How to use the Word List to Regex
Paste your terms — one per line or separated by commas. The tool trims whitespace, drops blanks, removes duplicates, and builds a single pattern that matches any term. Special regex characters in your words (dots, parentheses, plus signs, and so on) are escaped automatically, so a term like node.js matches literally rather than as a pattern.
Optimize merges words that share a prefix into a compact form — cat, car, can become ca[nrt] and do, dog, done become do(?:ne|g)? — which is shorter and faster for the engine. Turn it off to get a plain a|b|c alternation with the longest terms placed first. Add word boundaries wraps the pattern in \b so it only matches whole words. Capturing group uses ( ) instead of the default non-capturing (?: ), and Case-insensitive prefixes the flag note and validates accordingly.
The line under the output confirms that every input term still matches the generated regex, so you can trust it before pasting it into your code. It all runs in your browser.
From a list to a correct alternation
The obvious way to match a set of words is alternation: join them with the | operator to get foo|bar|baz. Two things make this harder than it looks, and both are easy to get wrong by hand. The first is escaping. Regex treats many punctuation characters as operators, so a literal term containing a dot, plus sign, question mark, or parentheses must be escaped or it will match the wrong thing — c++ as a pattern is an error, and example.com would match exampleXcom.
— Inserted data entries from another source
First-principles data

Compound & Space group & System & Functional & Remark & Result & expt. \\
\hline
α-Li2O & - & biaxially strained by -1.2% in the (111) plane & PBEsol & doubtful & average κ_L at 300 K 23.71 W/(m K); phonon thermal conductivity perpendicular to the c-axis at 300 K 24.47 W/(m K); lattice contribution to the c-axis thermal conductivity at 300 K 22.20 W/(m K); average lattice thermal conductivity of the isotopically pure crystal at 300 K 24.59 W/(m K) & - \\
frankdicksonite (BaF2) & - & under an applied pressure of 8 GPa & PET-OMAD-S+D3(BJ) (machine-learned potential) & - & average κ_L at 300 K 19.12 W/(m K); average lattice thermal conductivity of the isotopically pure crystal at 300 K 19.28 W/(m K) & BaF2 (fluorite, Fm-3m) at ambient pressure: thermal conductivity = 0.12 W/(cm K), or 12 W/(m K) (single crystal, 273 K) \\
N2OSi2 & Cmc21 & - & PET-MAD-S 1.6 (machine-learned potential) & - & average κ_L at 300 K 80.81 W/(m K); average lattice thermal conductivity of the isotopically pure crystal at 300 K 82.16 W/(m K) & - \\
3C-AlN & - & - & PET-OMat-S+D3(BJ) (machine-learned potential) & - & average κ_L at 300 K 320.8 W/(m K); average lattice thermal conductivity of the isotopically pure crystal at 300 K 321.4 W/(m K) & AlN (wurtzite, P63mc): thermal conductivity = 2.85 W/(cm K) (300 K, highest measured value) \\
rocksalt MgS & Fm-3m & - & PBEsol & - & average κ_L at 300 K 18.70 W/(m K); average lattice thermal conductivity of the isotopically pure crystal at 300 K 19.73 W/(m K) & - \\
normal spinel Al2MgO4 & - & - & PET-OMAD-S (machine-learned potential) & - & average κ_L at 300 K 30.20 W/(m K); average lattice thermal conductivity of the isotopically pure crystal at 300 K 30.59 W/(m K) & thermal conductivity = 14.6 W/(m K) (spinel, 300 K) \\
zincblende CdTe & - & under an applied pressure of 1 GPa & PET-MAD-S 1.6+D3(BJ) (machine-learned potential) & - & average κ_L at 300 K 4.663 W/(m K); average lattice thermal conductivity of the isotopically pure crystal at 300 K 4.756 W/(m K) & CdTe (F-43m) at ambient pressure: thermal conductivity = 7.5 W/(m K) (300 K) \\
vacancy-ordered double perovskite Cl6Cs2Sn & - & under an applied pressure of 3 GPa & PET-OMAD-S (machine-learned potential) & - & average κ_L at 300 K 1.023 W/(m K); average lattice thermal conductivity of the isotopically pure crystal at 300 K 1.029 W/(m K) & - \\
antifluorite Li2Te & Fm-3m & - & PET-MAD-S 1.6 (machine-learned potential) & - & average κ_L at 300 K 8.734 W/(m K); average lattice thermal conductivity of the isotopically pure crystal at 300 K 9.516 W/(m K) & - \\
greenockite (CdS) & - & biaxially strained by +1.5% in the (0001) plane & PET-OMat-S (machine-learned potential) & - & average κ_L at 300 K 14.84 W/(m K); phonon thermal conductivity perpendicular to the c-axis at 300 K 14.63 W/(m K); lattice contribution to the c-axis thermal conductivity at 300 K 15.23 W/(m K); average lattice thermal conductivity of the isotopically pure crystal at 300 K 15.43 W/(m K) & unstrained CdS (P63mc): thermal conductivity = 20 W/(m K) (300 K, approximate); unstrained CdS (greenockite, P63mc): thermal conductivity = 14 W/(m K) (in the basal plane); unstrained CdS (wurtzite, P63mc): thermal conductivity = 0.2 W/(cm K) (along c) \\
NiP4Si3 & I-42m & - & PET-OMat-S+D3(BJ) (machine-learned potential) & - & average κ_L at 300 K 36.65 W/(m K); phonon thermal conductivity perpendicular to the c-axis at 300 K 37.69 W/(m K); lattice contribution to the c-axis thermal conductivity at 300 K 34.55 W/(m K); average lattice thermal conductivity of the isotopically pure crystal at 300 K 37.75 W/(m K) & thermal conductivity = 10 W/(m K) (polycrystal, 300 K, PPMS thermal transport option) \\
sphalerite (SZn) & - & +1% axial strain in the [111] direction & PET-MAD-S 1.6 (machine-learned potential) & - & average κ_L at 300 K 40.82 W/(m K); phonon thermal conductivity perpendicular to the c-axis at 300 K 42.16 W/(m K); lattice contribution to the c-axis thermal conductivity at 300 K 38.13 W/(m K); average lattice thermal conductivity of the isotopically pure crystal at 300 K 46.09 W/(m K) & unstrained SZn (F-43m): thermal conductivity = 27 W/(m K) (300 K); unstrained SZn (cubic, F-43m): thermal conductivity = 0.27 W/(cm K) (300 K) \\
cubic BaCl2 & Fm-3m & under an applied pressure of 4 GPa & PET-MAD-S 1.6 (machine-learned potential) & - & average κ_L at 300 K 6.931 W/(m K); average lattice thermal conductivity of the isotopically pure crystal at 300 K 7.056 W/(m K) & - \\
zincite (OZn) & - & - & PET-MAD-S 1.6 (machine-learned potential) & - & average κ_L at 300 K 55.37 W/(m K); phonon thermal conductivity perpendicular to the c-axis at 300 K 50.81 W/(m K); lattice contribution to the c-axis thermal conductivity at 300 K 64.49 W/(m K); average lattice thermal conductivity of the isotopically pure crystal at 300 K 62.19 W/(m K) & thermal conductivity = 60 W/(m K) (300 K), thermal conductivity = 60 W/(m K) (wurtzite, in the basal plane), thermal conductivity = 54 W/(m K) (single crystal, along c, 300 K) \\
rock-salt SrS & Fm-3m & -1.2% uniaxial strain along [111] & PET-MAD-S 1.6+D3(BJ) (machine-learned potential) & - & average κ_L at 300 K 14.40 W/(m K); phonon thermal conductivity perpendicular to the c-axis at 300 K 14.52 W/(m K); lattice contribution to the c-axis thermal conductivity at 300 K 14.16 W/(m K); average lattice thermal conductivity of the isotopically pure crystal at 300 K 14.53 W/(m K) & - \\
wurtzite CdSe & - & biaxially strained by -1% in the (0001) plane & PET-OMat-S (machine-learned potential) & - & average κ_L at 300 K 8.250 W/(m K); phonon thermal conductivity perpendicular to the c-axis at 300 K 7.546 W/(m K); lattice contribution to the c-axis thermal conductivity at 300 K 9.657 W/(m K); average lattice thermal conductivity of the isotopically pure crystal at 300 K 8.441 W/(m K) & unstrained CdSe (P63mc): thermal conductivity = 0.063 W/(cm K), or 6.3 W/(m K) (300 K); unstrained CdSe (hexagonal, point group 6mm, P63mc): thermal conductivity = 6.2 W/(m K) (single crystal, in the basal plane, 293 K), thermal conductivity = 6.9 W/(m K) (single crystal, along c, 293 K) \\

A generator escapes every metacharacter so each term matches exactly the literal text you typed.
The second is ordering. Regex alternation is eager and tries branches left to right, stopping at the first that matches. If you write for|foreach against the text "foreach", the engine matches for first and leaves "each" behind. Putting longer alternatives first — foreach|for — avoids this surprise, which is why the plain output sorts terms from longest to shortest. With word boundaries the issue is reduced, but ordering still matters whenever one term is a prefix of another.
The optimization option goes further by building a trie — a tree of shared character prefixes — and emitting a regex that factors out common beginnings. Instead of cat|car|can you get ca[nrt]; instead of do|dog|done you get do(?:ne|g)?. The matched language is identical, but the pattern is shorter and the engine does less backtracking because it commits to a prefix once. This is the same trick used by tools that compile large keyword lists — spam filters, syntax highlighters, tokenizers — into a single fast pattern. Whichever form you choose, wrapping the result in \b word boundaries keeps it matching whole words, so a list containing "cat" does not also fire inside "category."
Common use cases
- Keyword filters. Build one pattern that matches any word in a blocklist or allowlist.
- Find & replace. Generate a regex to search many terms at once in an editor or codebase.
- Tokenizers and highlighters. Compile a list of keywords into a compact, fast alternation.
- Validation. Match an input against a fixed set of allowed values with a single expression.